Analysis

British Recession Deepens, Pressure on Coalition Mounts

Conservatives cannot keep hiding behind their Liberal Democratic coalition partners.

Britain’s economy contracted for a second quarter in a row in the first three months of this year, technically plunging the United Kingdom in its second recession since the 2007-8 financial crisis.

Pressure will mount on Britain’s coalition government to offer a more convincing plan for economic recovery.

Fire from both sides

Prime Minister David Cameron faces criticism from right-wing lawmakers, who believe his program of austerity hasn’t been tough enough, as well as attacks from the Labour opposition, which rejects it altogether.
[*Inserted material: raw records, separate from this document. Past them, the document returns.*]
Relaxed point defects in HgCdTeS (R3m)

Each is one defect in a periodic cell, named by the atoms that it adds and removes. Nearby atoms may have rearranged, and its site needn't be the most stable one. Unless it was free, the lattice is the bulk crystal's, which may come from another functional.

One S vacancy (Cd12Hg12S11Te12, charge +2), relaxed in r2SCAN:
47
Lattice="-8.8071 2.5424 -7.2133 -2.2018 -8.8984 -7.2133 -11.0089 1.2712 7.2133" pbc="T T T"
Cd -10.953 -3.031 -10.927
Te -4.586 -7.51 -8.343
Te -11.026 -3.951 -8.322
Te -6.531 -3.763 -8.35
Te -15.488 -3.731 -8.342
Te -8.805 -0.204 -8.341
Hg -17.657 -5.148 -7.257
Hg -13.394 -5.06 -7.232
Hg -8.679 -5.009 -7.23
Hg -11.106 -1.41 -7.208
Hg -15.315 -1.21 -7.172
S -17.494 -5.05 -4.696
S -13.158 -5.129 -4.684
S -8.752 -5.051 -4.682
S -19.727 -1.177 -4.7
S -4.424 -5.032 -4.648
S -11.067 -1.407 -4.65
S -15.402 -1.264 -4.632
S -6.57 -1.307 -4.644
S -13.356 2.559 -4.65
Cd -15.33 -6.328 -3.984
Cd -10.92 -6.306 -4.026
Cd -13.281 -2.658 -3.995
Cd -17.585 -2.521 -3.958
Cd -4.398 -2.537 -3.996
Cd -15.547 1.268 -3.995
Cd -6.616 -6.344 -3.938
Cd -8.8 -2.555 -3.937
Cd -11.755 0.84 -3.758
Cd -5.902 0.935 -3.706
Te -10.988 -6.338 -1.166
Te -13.188 -2.439 -1.154
Te -15.315 1.249 -1.152
Te -10.944 1.306 -1.151
Te -8.778 -2.643 -1.128
Te -4.345 -2.5 -1.142
Te -6.728 1.327 -1.107
Hg -11.094 -3.807 -0.046
Hg -15.309 -3.725 0.009
Hg -8.869 -0.169 -0.02
Hg -4.567 -0.004 0.005
Hg -17.492 0.062 0.011
Hg -13.107 0.065 0.103
S -8.819 0.067 2.529
S -13.187 0.017 2.634
Cd -10.946 -1.208 3.23
Hg -11.135 1.207 6.315

One S vacancy (Cd12Hg12S11Te12, charge -2), loosely relaxed in r2SCAN:
47
Lattice="-8.8071 2.5424 -7.2133 -2.2018 -8.8984 -7.2133 -11.0089 1.2712 7.2133" pbc="T T T"
Hg -10.57 -6.111 -12.641
Cd -11.08 -3.676 -11.467
Te -11.001 -3.71 -8.502
Te -15.449 -3.857 -8.399
Te -6.638 -3.83 -8.401
Te -3.95 -7.855 -8.174
Te -8.779 0.521 -8.179
Hg -6.82 -1.251 -7.414
Hg -10.827 -1.135 -7.448
Hg -17.719 -5.078 -7.254
Hg -8.91 -5.139 -7.344
Hg -13.163 -4.919 -7.22
S -4.524 -5.036 -4.774
S -11.086 -1.359 -4.756
S -6.627 -1.402 -4.774
S -13.332 2.528 -4.753
S -13.176 -5.114 -4.658
S -8.839 -5.098 -4.734
S -15.412 -1.269 -4.714
S -17.446 -5.09 -4.647
S -19.74 -1.122 -4.64
Cd -6.508 1.135 -4.251
Cd -4.447 -2.566 -4.072
Cd -6.626 -6.346 -4.05
Cd -13.26 -2.611 -3.986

The left blames austerity for the lack of economic growth. The right points out that there haven’t actually been cuts, but rather reductions in projected spending increases.

Total public-sector spending, in real terms, was almost 4 percent higher last year than in 2009, Labour’s final full year in power. It is projected to grow further this year.

The government plans to spend £40 billion more than Labour did in 2009, necessitating some £120 billion in borrowing and raising the debt to the equivalent of 62 percent of gross domestic product.

No excuse

Conservatives can blame their Liberal Democratic coalition partners, who are wary of austerity and the sort of market reforms that could produce growth, but, as the conservative newspaper The Telegraph argues, “That excuse is beginning to wear a little thin.”

It cites a survey that suggests a third of British businesses would take on more workers if employment laws were relaxed.

The newspaper also laments the lack of corporate tax reduction:

Such game-changing measures are needed to inject life into a moribund economy. Instead, we have a disappointing and insipid absence of radicalism that is routinely and conveniently blamed on the intransigence of the Liberal Democrats.

David Cameron last year vowed to fight the “enemies of enterprise” and cut regulations, but he hasn’t.

He says that “the real solution” to Britain’s economic woes “is more enterprise, competition and innovation,” yet one out of five Britons is still employed by his government, which accounts for half of the country’s annual economic output.

Divided country

Polls suggest that Cameron’s party wouldn’t win a majority if elections were held today.

Neither would Labour, although it is 10 percentage points ahead.

Neither party has a bold plan for growth. If the prime minister is to regain the confidence of his voters, he should stop pretending that halfhearted measures to stimulate economic recovery are somehow audacious.

Nor can he rely on the Bank of England to revive the nation’s economic prospects with a program of monetary stimulus.

Let him take a stand and demand conservative action.